Gr8 Neighbor: Slidell Ladies for Liberty

Gr8 Neighbor: Slidell Ladies for Liberty

SLIDELL, La. (WVUE) - At a Slidell church, a small army of volunteers carries out a patriotic mission.

The Slidell Ladies for Liberty include dozens of women, with a few guys sprinkled into the mix, whose support for U.S. soldiers deployed overseas is unwavering. Among the volunteers is Donna Maeder, who gathers with the group every month on what they call “packing day,” to make sure local service members know their sacrifices do not go unnoticed.

“It’s important because they’re giving up their family life so that we don’t have to,” Maeder said.

Once a month on packing day, they work diligently to put together three boxes for every soldier on their list. One box is full of toiletries, and two boxes are filled with snacks -- like nuts, potato chips, tuna fish, homemade cookies and peanut butter.

On this day, the care packages were being made for 24 soldiers stationed in the Middle East. Inside the packages are letters from the organization to let them know who the packages are from. Some months there are as many as 80 service members on their list.

“We have sent in the neighborhood of 25,000 boxes since 2007,” Maeder said.

Maeder has been a part of the organization for the past six years and is now in charge of the edibles. Everything the group sends to soldiers is donated by the community, but their largest single expense is shipping costs.

“Those donations are important as well because we don’t get postage for free,” Maeder said.

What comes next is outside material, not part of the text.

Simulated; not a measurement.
{"material": "amorphous Ta₁O₂.₁₄N₀.₂₄ on SiGe₃", "family": "amorphous insulators on silicon, germanium and other cubic channels", "design": {"channel": "SiGe3", "host": "Ta", "guest": null, "share": 0.2, "nitrogen": 0.1}, "what": "one periodic stack of amorphous Ta₁O₂.₁₄N₀.₂₄ and SiGe₃(001), with two interfaces", "formula": "Ta36Ge64N10O91Si24", "method": "A stack is periodic, with two abrupt interfaces on SiGe₃(001), and has no native oxide, interlayer, hydrogen or fixed charge. The insulator has just enough extra anions to take the electrons of the faces' cut bonds. The channel is an unstrained, ordered cell of eight atoms, and not a random alloy. The insulator was melted and quenched between the faces by the learned potential PET-MAD, with every mass set to 25 u, under restraints that keep the channel whole, its back bonds free of anions, the anions apart and the film unpolarised. Then r²SCAN relaxed it for up to about eight steps at one k-point, with the channel's inner planes held, and lined up the two sides by the potentials at their atoms. The insulator's edges are medians over 6 cells of the glass alone, which PET-MAD quenched and r²SCAN relaxed. They are from PBE0 with 1/ε∞ of exact exchange, in one snapshot of PET-MAD's zero-point and 300 K vibrations. The channel's edges are HSE06's at r²SCAN's lattice, with the valence edge raised as spin–orbit coupling raises r²SCAN's. The code is our DFT code, but for the channel's lattice and spin–orbit shift and the glass's ε∞, which are VASP's.", "check_against_measurements": {"summary": "This method failed its check, against internal photoemission from one group on 12 channels and photoemission from seven groups on silicon. Between channels, a change in the insulator's conduction edge over the channel's valence edge was 0.68 eV off (root mean square), where 0.5 was allowed and predicting no change gives 0.70. A change of insulator was 0.69 eV off for electrons, against 0.64, and 0.87 for holes, against 0.92. Without silica, both were about twice as far off as predicting no change. Against internal photoemission, the conduction edges of insulators other than silica lay 0.5 eV too low on silicon, on average, and 0.5 eV too high on germanium. Barriers for holes were 0.7 eV too high on average, and Al₂O₃'s and HfO₂'s on silicon 0.9 to 2.3 eV too high. Nine of the alloy channels weren't compared, SiGe among them. The channel's gap, which the barrier for electrons subtracts, is unchecked, as are the density, the permittivity and the bonds.", "properties": {}}, "caveats": ["The potential feels no long-range field, and it sets where the ions near the interface end up, and so the interface's dipole. Melting eight pairs again in r²SCAN moved their mean barriers by up to 0.7 eV, and the standard errors leave that out.", "A stack has a gap if r²SCAN gives it over 0.3 eV at its one k-point. The others are averaged in, and the mean is unsound if they are the majority.", "By our own rule, a cell is partly crystallised if its cations' strongest Bragg peak is over half a perfect crystal's. Glassy ones have 0.15 to 0.4 of it, and some lie between.", "The hybrid's gaps of these glasses can miss those of real films by about 2 eV either way. Silica's is 9.9 eV against a measured 8.9 (Afanas'ev and Stesmans, 2000)."], "this_stack": {"electron_barrier_ev": 1.018, "hole_barrier_ev": 2.947, "r2scan_gap_at_one_k_point_ev": 1.228}, "mean_of_all_stacks": {"electron_barrier_ev": 0.939, "hole_barrier_ev": 3.028, "percent_with_a_gap": 100.0}, "partly_crystallised": false, "strongest_bragg_peak_of_the_cations": 0.175, "mean_atom_of_the_channel_faces": {"bonds_to_insulator_anions": 2.0, "bonds_to_insulator_cations": 0.0, "bonds_along_the_face": 0.0, "share_with_under_four_bonds": 0.0}, "largest_force_left_ev_angstrom": 0.107, "quench_ps": 13.8, "structure_from_learned_potential": {"lattice_angstrom": [[11.229, 0.0, 0.0], [0.0, 11.229, 0.0], [0.0, 0.0, 32.996]], "sites_fractional": [["Ge", 0.9797, 0.9923, 0.4169], ["Ge", 0.2822, 0.2867, 0.418], ["Ge", 0.0317, 0.5096, 0.4218], ["Ge", 0.2287, 0.729, 0.4251], ["Ge", 0.5245, 0.0173, 0.425], ["Ge", 0.7214, 0.2377, 0.423], ["Ge", 0.4969, 0.4902, 0.4276], ["Ge", 0.7739, 0.7843, 0.4235], ["Ge", 0.3778, 0.1224, 0.3826], ["Ge", 0.3781, 0.624, 0.384], ["Ge", 0.8642, 0.131, 0.3789], ["Ge", 0.873, 0.6209, 0.3855], ["Si", 0.1377, 0.3838, 0.3763], ["Si", 0.1289, 0.8767, 0.3823], ["Si", 0.6223, 0.3815, 0.381], ["Si", 0.6312, 0.8835, 0.3804], ["Si", 0.2507, 0.9994, 0.3413], ["Si", 0.2576, 0.5078, 0.3382], ["Si", 0.7487, 0.0018, 0.338], ["Si", 0.7502, 0.5001, 0.3414], ["Ge", 0.003, 0.254, 0.3405], ["Ge", 0.0006, 0.7497, 0.3418], ["Ge", 0.5016, 0.2511, 0.3402], ["Ge", 0.5023, 0.7533, 0.342], ["Ge", 0.1264, 0.1236, 0.2978], ["Ge", 0.3736, 0.3764, 0.2978], ["Ge", 0.1264, 0.6236, 0.2978], ["Ge", 0.3736, 0.8764, 0.2978], ["Ge", 0.6264, 0.1236, 0.2978], ["Ge", 0.8736, 0.3764, 0.2978], ["Ge", 0.6264, 0.6236, 0.2978], ["Ge", 0.8736, 0.8764, 0.2978], ["Ge", 0.0014, 0.9986, 0.2543], ["Ge", 0.2486, 0.2514, 0.2543], ["Ge", 0.0014, 0.4986, 0.2543], ["Ge", 0.2486, 0.7514, 0.2543], ["Ge", 0.5014, 0.9986, 0.2543], ["Ge", 0.7486, 0.2514, 0.2543], ["Ge", 0.5014, 0.4986, 0.2543], ["Ge", 0.7486, 0.7514, 0.2543], ["Ge", 0.3736, 0.1236, 0.2118], ["Ge", 0.3736, 0.6236, 0.2118], ["Ge", 0.8736, 0.1236, 0.2118], ["Ge", 0.8736, 0.6236, 0.2118], ["Si", 0.1264, 0.3764, 0.2117], ["Si", 0.1264, 0.8764, 0.2117], ["Si", 0.6264, 0.3764, 0.2117], ["Si", 0.6264, 0.8764, 0.2117], ["Si", 0.2486, 0.9986, 0.1702], ["Si", 0.2486, 0.4986, 0.1702], ["Si", 0.7486, 0.9986, 0.1702], ["Si", 0.7486, 0.4986, 0.1702], ["Ge", 0.0014, 0.2514, 0.1702], ["Ge", 0.0014, 0.7514, 0.1702], ["Ge", 0.5014, 0.2514, 0.1702], ["Ge", 0.5014, 0.7514, 0.1702], ["Ge", 0.1264, 0.1236, 0.1276], ["Ge", 0.3736, 0.3764, 0.1276], ["Ge", 0.1264, 0.6236, 0.1276], ["Ge", 0.3736, 0.8764, 0.1276], ["Ge", 0.6264, 0.1236, 0.1276], ["Ge", 0.8736, 0.3764, 0.1276], ["Ge", 0.6264, 0.6236, 0.1276], ["Ge", 0.8736, 0.8764, 0.1276], ["Ge", 0.0108, 0.9901, 0.086], ["Ge", 0.2545, 0.2461, 0.0856], ["Ge", 0.9991, 0.5075, 0.0822], ["Ge", 0.2508, 0.7469, 0.0825], ["Ge", 0.5058, 0.9996, 0.0814], ["Ge", 0.7506, 0.2456, 0.085], ["Ge", 0.503, 0.5018, 0.0848], ["Ge", 0.7457, 0.7542, 0.0801], ["Ge", 0.3727, 0.1223, 0.0402], ["Ge", 0.3824, 0.6236, 0.0398], ["Ge", 0.8851, 0.1137, 0.0471], ["Ge", 0.8632, 0.6246, 0.0346], ["Si", 0.1442, 0.3841, 0.0473], ["Si", 0.1284, 0.8731, 0.04], ["Si", 0.6245, 0.3744, 0.0451], ["Si", 0.6381, 0.8911, 0.0344], ["Si", 0.2705, 0.9771, 0.0001], ["Si", 0.2775, 0.4767, 0.0018], ["Si", 0.7934, 0.0019, 0.9957], ["Si", 0.7737, 0.4452, 0.0013], ["Ge", 0.0031, 0.2644, 0.0128], ["Ge", 0.9789, 0.7758, 0.9952], ["Ge", 0.482, 0.2751, 0.002], ["Ge", 0.4866, 0.7727, 0.9955], ["O", 0.0361, 0.0183, 0.5308], ["O", 0.6707, 0.0144, 0.7451], ["O", 0.8414, 0.6994, 0.6169], ["Ta", 0.634, 0.441, 0.8403], ["Ta", 0.807, 0.5564, 0.5838], ["O", 0.4252, 0.0987, 0.8619], ["O", 0.8856, 0.0581, 0.6917], ["O", 0.2157, 0.5333, 0.8155], ["O", 0.6311, 0.3363, 0.8839], ["N", 0.3696, 0.8252, 0.7261], ["O", 0.7686, 0.3048, 0.4691], ["Ta", 0.4649, 0.2065, 0.6656], ["O", 0.002, 0.4146, 0.4639], ["O", 0.3905, 0.3789, 0.4404], ["Ta", 0.4819, 0.4901, 0.7353], ["Ta", 0.7933, 0.1048, 0.6484], ["Ta", 0.1184, 0.6851, 0.8138], ["O", 0.6944, 0.6529, 0.5542], ["O", 0.0687, 0.6364, 0.7608], ["O", 0.2296, 0.9976, 0.6795], ["O", 0.217, 0.0309, 0.959], ["O", 0.5985, 0.6952, 0.6395], ["O", 0.9863, 0.4716, 0.9235], ["O", 0.0849, 0.178, 0.7021], ["O", 0.261, 0.8516, 0.557], ["O", 0.6274, 0.1494, 0.655], ["Ta", 0.7404, 0.7809, 0.6527], ["N", 0.4541, 0.0793, 0.7126], ["O", 0.1346, 0.9851, 0.7502], ["O", 0.4814, 0.7607, 0.5223], ["O", 0.0813, 0.3744, 0.7674], ["O", 0.427, 0.9966, 0.5543], ["O", 0.6098, 0.8266, 0.6994], ["O", 0.7934, 0.8108, 0.8731], ["Ta", 0.028, 0.1268, 0.5715], ["Ta", 0.738, 0.4222, 0.7361], ["O", 0.2688, 0.1699, 0.7598], ["Ta", 0.7085, 0.242, 0.9297], ["O", 0.0211, 0.8245, 0.8192], ["O", 0.3976, 0.8517, 0.6351], ["O", 0.3738, 0.9657, 0.7884], ["Ta", 0.611, 0.6717, 0.505], ["O", 0.0372, 0.7101, 0.9497], ["O", 0.5868, 0.8113, 0.7777], ["Ta", 0.0252, 0.3041, 0.9056], ["O", 0.3692, 0.878, 0.9886], ["O", 0.2094, 0.242, 0.4618], ["Ta", 0.7398, 0.8578, 0.7468], ["O", 0.5987, 0.4388, 0.7787], ["O", 0.2043, 0.5447, 0.9671], ["O", 0.8222, 0.774, 0.7031], ["O", 0.0206, 0.3093, 0.8447], ["O", 0.4436, 0.6253, 0.7671], ["O", 0.4308, 0.5993, 0.6838], ["O", 0.8469, 0.2647, 0.6479], ["Ta", 0.4189, 0.7863, 0.7875], ["O", 0.2886, 0.7758, 0.4713], ["O", 0.0193, 0.0935, 0.4552], ["O", 0.6765, 0.5984, 0.8508], ["Ta", 0.1918, 0.1452, 0.6541], ["Ta", 0.8917, 0.3608, 0.5028], ["O", 0.7253, 0.2549, 0.7356], ["Ta", 0.3957, 0.7486, 0.8948], ["O", 0.4791, 0.9436, 0.4688], ["Ta", 0.3188, 0.1254, 0.8175], ["O", 0.5559, 0.235, 0.9576], ["O", 0.8775, 0.4328, 0.698], ["N", 0.8625, 0.2438, 0.8949], ["Ta", 0.3672, 0.88, 0.5079], ["O", 0.6335, 0.938, 0.8372], ["Ta", 0.5357, 0.5188, 0.6343], ["N", 0.1019, 0.4304, 0.6914], ["O", 0.7428, 0.3964, 0.9564], ["O", 0.3689, 0.1113, 0.6275], ["O", 0.3055, 0.8844, 0.8978], ["O", 0.289, 0.6198, 0.8925], ["O", 0.7366, 0.9352, 0.6361], ["O", 0.8894, 0.0787, 0.6019], ["Ta", 0.46, 0.7697, 0.6804], ["O", 0.2609, 0.7655, 0.8109], ["O", 0.8886, 0.8817, 0.4391], ["O", 0.4947, 0.7358, 0.9411], ["Ta", 0.2923, 0.4423, 0.8528], ["O", 0.3241, 0.4239, 0.7411], ["Ta", 0.8762, 0.2302, 0.8343], ["Ta", 0.9806, 0.3711, 0.6524], ["N", 0.856, 0.4914, 0.5331], ["O", 0.7672, 0.1136, 0.9659], ["O", 0.489, 0.3565, 0.6409], ["O", 0.7104, 0.7636, 0.472], ["O", 0.6888, 0.4726, 0.61], ["N", 0.4861, 0.7545, 0.8456], ["O", 0.1844, 0.4191, 0.8964], ["Ta", 0.3114, 0.9937, 0.731], ["O", 0.9482, 0.483, 0.6141], ["O", 0.8768, 0.8933, 0.9786], ["N", 0.6288, 0.5005, 0.7022], ["O", 0.3729, 0.3815, 0.9839], ["O", 0.4949, 0.1692, 0.7957], ["O", 0.4593, 0.4649, 0.8479], ["Ta", 0.0076, 0.4917, 0.7388], ["O", 0.0266, 0.2545, 0.961], ["O", 0.624, 0.1285, 0.4428], ["O", 0.446, 0.5576, 0.594], ["O", 0.26, 0.0063, 0.4872], ["Ta", 0.5935, 0.0921, 0.847], ["Ta", 0.325, 0.9562, 0.595], ["Ta", 0.1797, 0.0153, 0.9018], ["O", 0.7839, 0.7577, 0.7924], ["O", 0.7084, 0.1692, 0.815], ["Ta", 0.1457, 0.1184, 0.4932], ["O", 0.1672, 0.0423, 0.6024], ["O", 0.9507, 0.1734, 0.7793], ["O", 0.2005, 0.0373, 0.8414], ["Ta", 0.6702, 0.7667, 0.8352], ["O", 0.8857, 0.9377, 0.7579], ["O", 0.2869, 0.2894, 0.8308], ["Ta", 0.1073, 0.5825, 0.9203], ["Ta", 0.5815, 0.1581, 0.7469], ["O", 0.7847, 0.3761, 0.824], ["O", 0.8537, 0.5156, 0.7648], ["O", 0.5055, 0.2982, 0.7187], ["Ta", 0.2064, 0.3129, 0.7272], ["O", 0.1394, 0.1773, 0.8995], ["O", 0.0651, 0.6393, 0.8662], ["O", 0.0745, 0.2462, 0.6232], ["O", 0.6554, 0.1041, 0.8977], ["O", 0.9323, 0.2429, 0.5404], ["Ta", 0.9338, 0.902, 0.8604], ["O", 0.894, 0.0509, 0.8438], ["N", 0.29, 0.264, 0.6776], ["N", 0.0394, 0.9301, 0.9029], ["Ta", 0.9898, 0.062, 0.7412], ["N", 0.5609, 0.5491, 0.4721], ["O", 0.1221, 0.6232, 0.4423], ["O", 0.8901, 0.3762, 0.0168], ["O", 0.1589, 0.2068, 0.5418]]}, "structure_after_r2scan": {"lattice_angstrom": [[11.229, 0.0, 0.0], [0.0, 11.229, 0.0], [0.0, 0.0, 32.996]], "sites_fractional": [["Ge", 0.9794, 0.9876, 0.4174], ["Ge", 0.2784, 0.2851, 0.4198], ["Ge", 0.03, 0.5121, 0.4221], ["Ge", 0.2253, 0.7286, 0.4238], ["Ge", 0.524, 0.014, 0.4243], ["Ge", 0.7186, 0.2325, 0.4213], ["Ge", 0.4948, 0.4848, 0.4272], ["Ge", 0.7745, 0.7832, 0.4235], ["Ge", 0.3727, 0.1199, 0.3844], ["Ge", 0.3767, 0.6222, 0.3847], ["Ge", 0.8661, 0.1281, 0.3795], ["Ge", 0.8707, 0.6193, 0.386], ["Si", 0.1363, 0.3834, 0.3778], ["Si", 0.1267, 0.8754, 0.3818], ["Si", 0.6215, 0.3791, 0.3809], ["Si", 0.6318, 0.8814, 0.3806], ["Si", 0.2494, 0.9983, 0.3408], ["Si", 0.2561, 0.5061, 0.3384], ["Si", 0.7487, 0.0014, 0.3379], ["Si", 0.7491, 0.4986, 0.341], ["Ge", 0.003, 0.2538, 0.3404], ["Ge", 0.9987, 0.7478, 0.3414], ["Ge", 0.4987, 0.2485, 0.3405], ["Ge", 0.5016, 0.7517, 0.3417], ["Ge", 0.1264, 0.1236, 0.2978], ["Ge", 0.3736, 0.3764, 0.2978], ["Ge", 0.1264, 0.6236, 0.2978], ["Ge", 0.3736, 0.8764, 0.2978], ["Ge", 0.6264, 0.1236, 0.2978], ["Ge", 0.8736, 0.3764, 0.2978], ["Ge", 0.6264, 0.6236, 0.2978], ["Ge", 0.8736, 0.8764, 0.2978], ["Ge", 0.0014, 0.9986, 0.2543], ["Ge", 0.2486, 0.2514, 0.2543], ["Ge", 0.0014, 0.4986, 0.2543], ["Ge", 0.2486, 0.7514, 0.2543], ["Ge", 0.5014, 0.9986, 0.2543], ["Ge", 0.7486, 0.2514, 0.2543], ["Ge", 0.5014, 0.4986, 0.2543], ["Ge", 0.7486, 0.7514, 0.2543], ["Ge", 0.3736, 0.1236, 0.2118], ["Ge", 0.3736, 0.6236, 0.2118], ["Ge", 0.8736, 0.1236, 0.2118], ["Ge", 0.8736, 0.6236, 0.2118], ["Si", 0.1264, 0.3764, 0.2117], ["Si", 0.1264, 0.8764, 0.2117], ["Si", 0.6264, 0.3764, 0.2117], ["Si", 0.6264, 0.8764, 0.2117], ["Si", 0.2486, 0.9986, 0.1702], ["Si", 0.2486, 0.4986, 0.1702], ["Si", 0.7486, 0.9986, 0.1702], ["Si", 0.7486, 0.4986, 0.1702], ["Ge", 0.0014, 0.2514, 0.1702], ["Ge", 0.0014, 0.7514, 0.1702], ["Ge", 0.5014, 0.2514, 0.1702], ["Ge", 0.5014, 0.7514, 0.1702], ["Ge", 0.1264, 0.1236, 0.1276], ["Ge", 0.3736, 0.3764, 0.1276], ["Ge", 0.1264, 0.6236, 0.1276], ["Ge", 0.3736, 0.8764, 0.1276], ["Ge", 0.6264, 0.1236, 0.1276], ["Ge", 0.8736, 0.3764, 0.1276], ["Ge", 0.6264, 0.6236, 0.1276], ["Ge", 0.8736, 0.8764, 0.1276], ["Ge", 0.0074, 0.9916, 0.0862], ["Ge", 0.2533, 0.2464, 0.0866], ["Ge", 0.9974, 0.5067, 0.0829], ["Ge", 0.2482, 0.7482, 0.0832], ["Ge", 0.5021, 0.9993, 0.0815], ["Ge", 0.7483, 0.2466, 0.0857], ["Ge", 0.499, 0.5045, 0.0853], ["Ge", 0.7437, 0.7542, 0.0807], ["Ge", 0.3646, 0.1197, 0.0402], ["Ge", 0.3733, 0.6215, 0.0396], ["Ge", 0.8768, 0.1112, 0.0469], ["Ge", 0.8603, 0.623, 0.0357], ["Si", 0.1391, 0.3799, 0.0481], ["Si", 0.1223, 0.8704, 0.0406], ["Si", 0.6176, 0.3734, 0.0466], ["Si", 0.6308, 0.886, 0.0345], ["Si", 0.2613, 0.9733, 0.0005], ["Si", 0.2691, 0.4722, 0.0026], ["Si", 0.7841, 0.9945,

While this packing operation is impressive, there’s a lot more to it. The Slidell Ladies for Liberty does fundraisers throughout the year, according to another volunteer, Marion McCoy.

“A lot of phone calls, a lot of paperwork, gathering donations, it’s pretty involved,” McCoy said.

For McCoy, like so many others here, the mission is personal.

“My dad was a POW in Japan for 3 and a half years, so I grew up in a military family. My husband was military, my sons too. So I just thought it was a great cause,” she said.

And, Maeder said the reward just keeps getting bigger.

“We like to ship a lot of things, but we know when it gets where it’s going, it’s being shared with everyone else,” Maeder said. “We know this because we get thank you notes from people we didn’t even mail things to.”

They document those moments through social media.

“Finally, this last year, they’ve been sending us pictures on Facebook when they open their boxes,” McCoy said. “And that was best of all, because we never knew what it was like when they opened their boxes.”

For soldiers like David Bailee, who recently returned home from active duty, a simple package means so much more. He stopped by on packing day to say thank you to the Ladies for Liberty for sending love from their community to soldiers around the world.

“We don’t want them to be forgotten,” Maeder said. “They are over there in a dangerous place. The least we can do is send them some Slidell love.”

Soldiers can enroll themselves, or family members can enroll them to receive care packages. The only requirement is that the service members have some sort of connection to Slidell.